Try it. List the full name of every person whose first name and surname both appear in the passage about Alex's artwork and events.

Selected passage.
***
Alex has a busy year ahead, where there’ll be lots of opportunities for you to meet Alex, view her artwork and perhaps even purchase a special memento of our birds. Fifty percent of painting sales and one hundred percent of print sales goes towards supporting our work!

On your visit

As part of our partnership, an exclusive collection of Alex’s paintings are on permanent display in the Trust shop. Each piece is absolutely stunning, and can be purchased on the day of your visit for an extraordinary memento of our birds.

Throughout the year, Alex will be joining us at the Trust to paint new pieces of our birds. Whilst having a chance to watch her paint in real-time, you’ll be able to get to know her, and ask her any questions you may have about her work. Alex will be here on various Sundays throughout the year – keep an eye on our social media pages for announcements of dates and times.

If you’d like to be in with a chance to win a stunning original artwork, you can enter our new Artist in Residence raffle! Alex is kindly donating her time to create a stunning portrait of our iconic Egyptian Vulture, Boe, which will be given to one lucky winner at the end of the year! Find out more soon on our social media channels and via our Owl Message e-newsletter.

 

Chris and Megan’s Night of Nature

Are you joining us at our biggest fundraising event of the year – a Night of Nature with Chris Packham and Megan McCubbin? Alex will be!

On this special evening, enter our raffle and be in with a chance to win an incredible memento of this event. Alex will be creating a live-painting of the evening as it unfolds. There’ll be a chance to meet Alex, view her current work created for the Trust, and see this one-of-a-kind painting come to life over the course of the evening. This unique painting will then be raffled off at the end of the night to one lucky winner! Book your tickets here.

 

Family exhibition in Andover town centre

On Saturday 18 May, join Alex McGarry at her Andover town centre studio for her annual Family Exhibition! There’ll be a special exhibition where five artists, all from Alex’s family, come together in one space to feature their incredible artwork. Find out more details on Alex’s website – we’ll be offering anyone who goes along a free Meet the Burrower’s VIP Encounter when they pre-book their ticket to come visit the Hawk Conservancy Trust. Directions to Alex’s studio can be found on her website.
***
Dataset entries.
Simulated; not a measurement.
{"formula": "Ca2(O2)Cl3", "space_group": "C2/m", "property": "band gap", "method": {"name": "HSE06, without phonons or spin–orbit coupling", "program": "dft", "known_error": "We have no test on such magnets, and in our tests on 44 magnetic insulators of 3d metals HSE06 missed the measured gap by 0.7 eV on average."}, "notes": ["Whether the gap is direct is judged in the zone of the magnetic cell, which is twice as large as the crystal's primitive cell and folds its bands.", "The remaining notes are on the crystal's structure and ground state.", "r²SCAN can choose the wrong magnetic order, or give one to a crystal that really has none."], "structure": {"cell": {"a": 12.357, "b": 4.091, "c": 6.174, "beta": 98.79}, "sites": [["Ca", "4i", 0.3793, 0, 0.6913], ["O", "4g", 0, 0.3364, 0], ["Cl", "2c", 0, 0, 0.5], ["Cl", "4i", 0.2613, 0, 0.2611]], "relaxed_in": "r²SCAN", "starting_structure": "a calculated one from the Alexandria database"}, "values": {"band_gap_eV": 3.6, "gap_type": "indirect", "least_direct_gap_eV": 3.68, "sizes_of_the_largest_moments_within_atomic_spheres_μB": {"O": 0.33}}, "ground_state": {"method": "r²SCAN", "program": "dft", "energy_above_hull_meV_per_atom": 71, "band_gap_eV": 1.87, "magnetic_order": "antiferromagnetic"}, "run_times": {"this_property": ["HSE06 single point with band energies (14 atoms, 24 k-points, bands at 6 k-points, spin-polarised): 39 s on 16 vCPUs (Intel Xeon)."]}}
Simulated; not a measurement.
{"formula": "BaCo4Sn12", "space_group": "Im-3", "property": "electric field gradients and quadrupole couplings", "method": {"name": "r²SCAN", "program": "dft", "known_error": "In our tests on 74 crystals, none a known magnet or with a U, 83 quadrupole couplings lay typically 10% from the measured ones, but small ones can be far off, and in four salts with nearly degenerate d orbitals Fe's Mössbauer splittings were mostly 1.6 to 3 times too large."}, "notes": ["The gradients are for atoms at rest. Vzz is the tensor's principal value of largest size. A coupling is the size of eQVzz/h, for the isotope's tabulated quadrupole moment Q (Stone, IAEA, INDC(NDS)-0833, 2021).", "Spin–orbit coupling is left out, which can move the gradients at and beside Sn. In our tests it moved some heavy elements' by next to nothing, and Bi's in Bi₂Se₃ by over half.", "The remaining notes are on the crystal's structure and ground state.", "r²SCAN puts the magnetic metals Cr, Fe and Co too low in energy beside many of their compounds, so one that has been made can seem unstable, most of all where that element is among its competing phases. r²SCAN puts grey tin, the reference for Sn, about 0.1 eV per atom too far below white tin, the metal (against the real difference in Mehl et al., arXiv:2010.07168). So a metal's formation energy can be about 0.1 eV too high for each Sn atom, as our fit to measured intermetallics also finds, with a wide scatter. That changes its energy above the hull only where elemental Sn is a competing phase.", "r²SCAN can give a metal moments that are too large, or that the real one lacks, and can choose the wrong order."], "caution": "Some of these results are doubtful; see the notes after them.", "structure": {"cell": {"a": 9.28}, "sites": [["Ba", "2a", 0, 0, 0], ["Co", "8c", 0.25, 0.25, 0.25], ["Sn", "24g", 0, 0.1747, 0.3381]], "relaxed_in": "r²SCAN", "starting_structure": "a calculated one from the Alexandria database"}, "values": {"sites": {"Ba": {"Vzz_1e21_V_per_m2": 0.03}, "Co": {"Vzz_1e21_V_per_m2": 5.85, "asymmetry": 0.17, "Vzz_axis": "along ⟨111⟩", "isotope": "59Co", "quadrupole_coupling_size_MHz": 59.4, "highest_NQR_line_MHz": 12.7}, "Sn": {"Vzz_1e21_V_per_m2": -19.9, "asymmetry": 0.85}}}, "ground_state": {"method": "r²SCAN", "program": "dft", "energy_above_hull_meV_per_atom": 140, "magnetic_order": "antiferromagnetic"}, "notes_on_the_results": {"notes": ["By Löwdin's projections, Co's d orbitals hold 8.00 electrons, and dxy + dx²−y² − (dxz + dyz)/2 − dz² is +0.19, with z along the axis of Vzz. These counts move charge from anions to cations, so they compare only between sites with like neighbours, and to about 0.03 electron. A positive imbalance makes Vzz more positive, but uneven p orbitals, which aren't counted, often outweigh it.", "At Ba and Sn, a coarser mesh of k-points may change the gradient by up to a quarter, or by 0.04 × 10²¹ V/m² where it is small.", "At Ba the asymmetry comes out as 0.55, and 137Ba's coupling and highest NQR line as 0.157 and 0.083 MHz. Only Vzz is given as a value, and it shows only that the gradient is near zero, since in a metal so small a one may be mostly the k-mesh's noise.", "The gradients are those of the magnetic state, whose order, uneven filling of the orbitals or slight distortion can give a site a gradient or an asymmetry that the structure's symmetry forbids. Where it makes a site's atoms differ, the largest is given. Vzz runs from −19.9 to −19.0 at Sn. An NQR line leaves out the hyperfine field of that order, which would split it.", "Where the asymmetry is near 1, Vzz's sign and axis say little."]}, "run_times": {"this_property": ["r²SCAN single point with electric field gradients, 2 runs (34 atoms, spin-polarised): 3.1 min (96 k-points) and 3.7 min (128 k-points) on 16 vCPUs (Intel Xeon).", "r²SCAN single point (34 atoms, 108 k-points, spin-polarised): 88 s on 16 vCPUs (AMD EPYC).", "Together these used 2.2 vCPU-hours."]}}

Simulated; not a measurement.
{"formula": "Si", "space_group": "Fd-3m", "property": "relaxed structure and ground state", "method": {"name": "r²SCANh", "program": "dft", "in_general": "The crystal is relaxed with density functional theory in a plane-wave PAW code, using r²SCANh, a hybrid of r²SCAN with a tenth of exact exchange, with spin. DFT starts from a learned potential's guess (PET-MAD or PET-OMat) where that lies near the starting structure, and from the starting structure too where the guess goes far. A few collinear magnetic orders are tried wherever a moment survives, and the relaxation keeps the starting symmetry unless such an order lowers it. All this is at 0 K, for perfectly ordered crystals, without zero-point energy, spin–orbit coupling, a Hubbard U or long-range dispersion forces. Here r²SCAN relaxes each crystal first and searches its magnetic orders. r²SCANh then relaxes it again on a coarser k-mesh, and its energy is corrected to the usual mesh by the change that r²SCAN shows between the two. That leaves an error of about 2 meV per atom in an insulator, and up to 20 in a metal. Where both functionals give a crystal no moments and a gap of over 0.15 eV, and r²SCAN shows that the coarser mesh displaces its structure, that is corrected in the same way."}, "structure": {"origin_choice": 2, "cell": {"a": 5.439}, "sites": [["Si", "8a", 0.125, 0.125, 0.125]], "relaxed_in": "r²SCANh", "starting_structure": "a measured one from the Crystallography Open Database", "before_relaxation": {"space_group": "Fd-3m", "origin_choice": 2, "cell": {"a": 5.431}, "sites": [["Si", "8a", 0.125, 0.125, 0.125]]}}, "values": {"volume_Å3_per_atom": 20.11, "density_g_per_cm3": 2.32, "formation_energy_eV_per_atom": 0.0, "band_gap_eV": 1.19, "least_direct_gap_eV": 3.24, "magnetic_order": "none"}, "measured": ["Measured at an unlisted temperature: a = 5.431 Å (Nyman et al., Journal of the American Chemical Society, 2009; COD 4104917). The relaxed volume is 0.4% larger."], "notes_on_the_results": {"notes": ["Relaxed Si: space group Fd-3m, 2 atoms in the primitive cell, 20.11 Å³ per atom, 2.32 g/cm³", "Neighbours: Si has 4 Si at 2.36 Å [tetrahedron].", "Formation energy: 0.000 eV per atom, from Si (space group Fd-3m).", "Magnetism: no moments.", "r²SCAN had relaxed the crystal to 20.17 Å³ per atom.", "Band gap (r²SCANh): 1.19 eV, indirect, from Γ to a point near k = (0.86, 0, 0). The least direct gap is 3.24 eV, at Γ. On this structure r²SCAN's gap is 0.77 eV, and its least direct gap is 2.74 eV. Here k is in the reciprocal axes of the conventional cell."]}, "run_times": {"this_calculation": ["r²SCAN single point, 4 runs (2 atoms): from 1 s (6×6×6 k-mesh, spin-polarised) to 2 s (6×6×6 k-mesh) on 4 vCPUs (Intel Xeon), summing to 5 s.", "r²SCAN relaxation (2 atoms, 432 k-points, 3 steps): 2 s on 4 vCPUs (Intel Xeon).", "r²SCANh relaxation (2 atoms, 6×6×6 k-mesh, 3 steps): 5 s on 16 vCPUs (Intel Xeon).", "r²SCAN single point with band energies, 2 runs (2 atoms, 8×8×8 k-mesh): 1 s (bands at 109 k-points) and 1 s (bands at 8 k-points) on 4 vCPUs (Intel Xeon).", "r²SCANh single point (2 atoms, 7×7×7 k-mesh): 3 s on 16 vCPUs (Intel Xeon).", "r²SCANh single point with band energies (2 atoms, 7×7×7 k-mesh, bands at 2 k-points): 4 s on 16 vCPUs (Intel Xeon).", "Together these used 3.8 vCPU-minutes."]}}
***
Answer to the exercise.
Chris Packham
Megan McCubbin
Alex McGarry